GateNLP / gateplugin-LearningFramework

A plugin for the GATE language technology framework for training and using machine learning models. Currently supports Mallet (MaxEnt, NaiveBayes, CRF and others), LibSVM, Scikit-Learn, Weka, and DNNs through Pytorch and Keras.
https://gatenlp.github.io/gateplugin-LearningFramework/
GNU Lesser General Public License v2.1
26 stars 6 forks source link

Properly implement classification confidence scores #68

Open johann-petrak opened 6 years ago

johann-petrak commented 6 years ago

This is a bit messy at the moment: make sure we always assign the correct confidence scores to a classification (and if possible, all class labels) if the algorithm returns them, and that we have a consistent way to do things if an algorithm does not return them (or does not return the full list for all classes). This should also be done right for algorithms using the dense corpus representation where the LF does not know any indices for class labels, and therefore we cannot use an array of class confidence scores.

Currently, there is also some discrepancy between classification and chunking as to how null or Double.NaN is handled as the value of a classification.
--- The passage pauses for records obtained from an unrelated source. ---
Computed values

Q: What does Boltzmann equation in r2SCAN+rVV10, with Cd's mass set to 65.4 give for CdZn4Se5 [I-4m2] (temperature: 300, mass of: Cd, mass: 65.4)?
A: The average lattice thermal conductivity at 300 K (BTE, r2SCAN) with the atomic mass of one element changed is 9.23 W/(m·K), the phonon thermal conductivity κph in the highest-κ direction at 300 K, from the Boltzmann equation with r2SCAN and a modified mass for one element is 10.27 W/(m·K), the minimum over directions of the lattice thermal conductivity κl at 300 K from r2SCAN Boltzmann transport with mass substitution on one element is 7.17 W/(m·K), the ratio of κph along the most conductive direction to that along the least conductive at 300 K with one element assigned a different mass (Boltzmann transport, r²SCAN meta-GGA) is 1.43, the r2SCAN BTE isotope-pure κph at T = 300 K, averaged over directions, with one element assigned a different mass is 9.54 W/(m·K) and the mean relative phonon linewidth at 300 K (BTE, r2SCAN, one element's mass changed) is 1.29 %.

Task: estimate the DFT-r2SCAN result for ZnWN2 [P63/mmc].
Answer: enthalpy of formation -0.41 eV atom⁻¹

Q: What does DFT-r2SCAN give for the (22-1) surface of LuMoO4 [P-1] (remark: perhaps lowered by a distortion)?
A: The surface energy per unit area is 1.21 J m⁻².

Task: estimate the Boltzmann equation in PET-MAD, on a structure that the potential relaxed and DFT didn't result for ZnInGaTe4 [I-4] (temperature: 300).
Answer: Tr(κL)/3 at 300 K (BTE, ML interatomic potential) 4.80 W/(m·K), largest eigenvalue of the κl tensor at 300 K (MLIP + BTE) 4.98 W/(m·K), smallest principal value of the MLIP-based BTE lattice thermal conductivity tensor at 300 K 4.46 W/(m·K), κL anisotropy (max/min) at 300 K from the phonon BTE with an ML potential 1.12, isotropic average of κl at 300 K in the absence of isotopic disorder (MLFF-based Boltzmann transport calculation) 4.90 W/(m·K) and mode-averaged relative phonon linewidth ⟨Γ/ω⟩ (MLFF + BTE, 300 K) 0.90 %

Q: What does DFT-r2SCAN give for δ-HfN?
A: The volume is 11.6 A^3/atom.
Measurements on it find a volume of 11.53 Å³/atom (diffraction).

Task: estimate the r2SCANh, of the electrons alone, at long wavelengths result for Ca3Pb2O7 [Cmc21].
Answer: refractive index anisotropy (Δn) 0.061 and real part of the refractive index 2.103

Q: What does DFT-HSE06 give for Sc2MoO6 [P42/mnm]?
A: The theoretical minimum direct band gap is 3.16 eV, the ρ is 4.49 g cm⁻³ and the decomposition energy (negative if stable) is 98 meV per atom.

Q: What does r2SCAN+rVV10 give for AgGaTeSe [Cc]?
A: The lattice thermal conductivity κa at 300 K from r2SCAN BTE calculations is 0.98 W/(m·K), the lattice thermal cond. κ_latt ∥ b (T = 300 K, r2SCAN, Boltzmann eq.) is 0.92 W/(m·K), the κph ∥ c (300 K, BTE, r2SCAN) is 0.98 W/(m·K), the cutoff MFP giving half of the total lattice thermal conductivity at 300 K by the BTE with the r2SCAN meta-GGA is 14.8 nm, the average lattice thermal conductivity κL at 300 K without isotope scattering (Boltzmann transport equation, r2SCAN) is 0.95 W/(m·K) and the four-phonon scattering fraction for heat-carrying modes at 300 K from the Boltzmann transport equation with r2SCAN is 25.3 %.

Task: estimate the r2SCAN+U result for Cu3MgFe2O8 [C2/m] (temperature: 300).
Answer: r2SCAN+U BTE 4ph share of heat-carrying phonon scattering at T = 300 K 4.1 % and mean free path at which the normalized cumulative κph reaches 0.5 at 300 K in r²SCAN+U BTE calculations 86.5 nm

Q: What does r2SCAN+rVV10 give for YNiIn2 [Cmcm]?
A: The bulk modulus B is 93 GPa.

Task: estimate the r2SCAN+rVV10 result for the (100) surface of Pd2Se3 [Pbcn].
Answer: surface energy per unit area 0.66 J m⁻²

Q: What does DFT-r2SCAN give for Er2O2Te [C2/c] (temperature: 300)?
A: The maximum directional lattice thermal conductivity at 300 K from the Boltzmann transport equation with r2SCAN is 8.25 W/(m·K), the average lattice thermal conductivity κL at 300 K without isotope scattering (Boltzmann transport equation, r2SCAN) is 6.08 W/(m·K), the four-phonon scattering fraction for heat-carrying modes at 300 K from the Boltzmann transport equation with r2SCAN is 8.2 %, the cutoff MFP giving half of the total lattice thermal conductivity at 300 K by the BTE with the r2SCAN meta-GGA is 14.5 nm, the lattice thermal conductivity κa at 300 K from r2SCAN BTE calculations is 3.02 W/(m·K) and the lattice thermal cond. κ_latt ∥ b (T = 300 K, r2SCAN, Boltzmann eq.) is 8.25 W/(m·K).

Q: What does DFT-r2SCAN give for LaNi2Rh3 [P6/mmm]?
A: The lowest principal value of ρe-ph at 300 K from r2SCAN with any correction for spin-orbit interaction is 24.74 μΩ cm.

Q: What does DFT-r2SCAN give for the (10-10) surface of CaCu5-type LaCu5?
A: The surface energy per unit area is 1.22 J m⁻².

Q: What does DFT-r2SCAN give for HgGeN2 [Pna21]?
A: The lattice thermal conductivity κa at 300 K from r2SCAN BTE calculations is 4.09 W/(m·K), the lattice thermal cond. κ_latt ∥ b (T = 300 K, r2SCAN, Boltzmann eq.) is 4.54 W/(m·K), the κph ∥ c (300 K, BTE, r2SCAN) is 4.50 W/(m·K), the cutoff MFP giving half of the total lattice thermal conductivity at 300 K by the BTE with the r2SCAN meta-GGA is 62.7 nm, the average lattice thermal conductivity κL at 300 K without isotope scattering (Boltzmann transport equation, r2SCAN) is 4.46 W/(m·K) and the four-phonon scattering fraction for heat-carrying modes at 300 K from the Boltzmann transport equation with r2SCAN is 19.0 %.

Q: What does DFT-r2SCAN give for LaIrCu [Imma]?
A: The enthalpy of formation is -0.50 eV atom⁻¹.

Q: What does DFT-r2SCAN give for Gd2MoO6 [C2/c]?
A: The enthalpy of formation is -3.15 eV atom⁻¹.

Q: What does DFT-r2SCAN give for PrNiAs [P63/mmc]?
A: The enthalpy of formation is -1.13 eV atom⁻¹.

Q: What does r2SCAN+rVV10, from the optical spectrum give for Ni3TeSe [R3]?
A: The intraband plasma frequency is 3.49 eV.

Q: What does DFT-r2SCAN give for Li4Ti2O5 [Cmmm]?
A: The volume is 9.2 A^3/atom.

Q: What does r2SCAN+rVV10 give for HoSnBi [Cmcm]?
A: The ρ is 10.01 g cm⁻³, the decomposition energy (negative if stable) is 64 meV per atom and the density of states at the Fermi level is 0.36 per eV per atom.

Q: What does DD-RSH-CAM with spin-orbit coupling give for NaPb2BiO6 [R3]?
A: The theoretical Eg is 1.97 eV.

Task: estimate the DFT-r2SCAN result for rock-salt BaO.
Answer: enthalpy of formation -2.77 eV atom⁻¹
In the lab, it shows a formation enthalpy of -548 kJ/mol (298.15 K).

Q: What does DFT-HSE06 give for ZnGeO3 ilmenite?
A: The theoretical Eg is 4.49 eV.

Task: estimate the Boltzmann equation in r2SCAN+rVV10 result for MgIn2SnAs4 [I-42m].
Answer: relative coherence contribution to the lattice thermal conductivity at 300 K (BTE, r2SCAN) 0.69 %, max-to-min anisotropy ratio of the phonon thermal conductivity at 300 K from r²SCAN BTE calculations 1.01, smallest eigenvalue of the κL tensor at 300 K (r2SCAN-BTE) 12.49 W/(m·K), average frequency-normalised phonon linewidth at 300 K (Boltzmann transport, r2SCAN) 0.86 % and isotropically averaged lattice contribution to the thermal conductivity at 300 K (vdW-corrected r2SCAN) 12.6 W/(m·K)

Task: estimate the DFT (LDA) result for Y4NiS3 [R-3m].
Answer: net magnetization 0.00 μB/atom

Q: What does DFT-r2SCAN give for ZrTiCo [Pnma]?
A: The bulk modulus B is 139 GPa.

Q: What does derived from AMSET without the carriers' screening of phonons (r2SCAN's bands fitted to HSE06's, with spin-orbit coupling), and from the phonons' Boltzmann equation (r2SCAN) give for Cu2CdGeSe3S [Cm]?
A: The dimensionless figure of merit at 600 K, optimized over hole concentration, with the phonon thermal conductivity scaled from 300 K is 0.54.

Task: estimate the DFT-r2SCAN result for Li8CaCd4 [I4/mmm].
Answer: ρ 3.32 g cm⁻³, decomposition energy (negative if stable) 25 meV per atom, cohesive energy per atom 1.65 eV atom⁻¹ and density of states at the Fermi level 0.44 per eV per atom

Task: estimate the DFT-PBEsol result for Li2Cu3 [P-1].
Answer: enthalpy of formation -0.02 eV atom⁻¹

Q: What does DFT-r2SCAN give for the (110) surface of Mn6AlSi [P4/mmm]?
A: The surface energy per unit area is 2.07 J m⁻².

Task: estimate the DFT-r2SCAN result for NiRh6Ga5 [Immm].
Answer: shear modulus μ 88 GPa and E 232 GPa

Make sure we do this right in the chunking code (ModelApplication.addSurroundingAnnotation, but this should really get moved into the SeqEncoderDecoder classes)

johann-petrak commented 6 years ago

Also for both classification and chunking, the confidenceThreshold parameter should be optional with a default of null/not specified, in which case no checking of the confidence is performed at all.

johann-petrak commented 6 years ago

Allowing to leave confidenceThreshold parameter empty for not checking is implemented for classification application now.

johann-petrak commented 6 years ago

Allowing to leave confidenceThreshold parameter empty for not checking is implemented for chunking application as well now.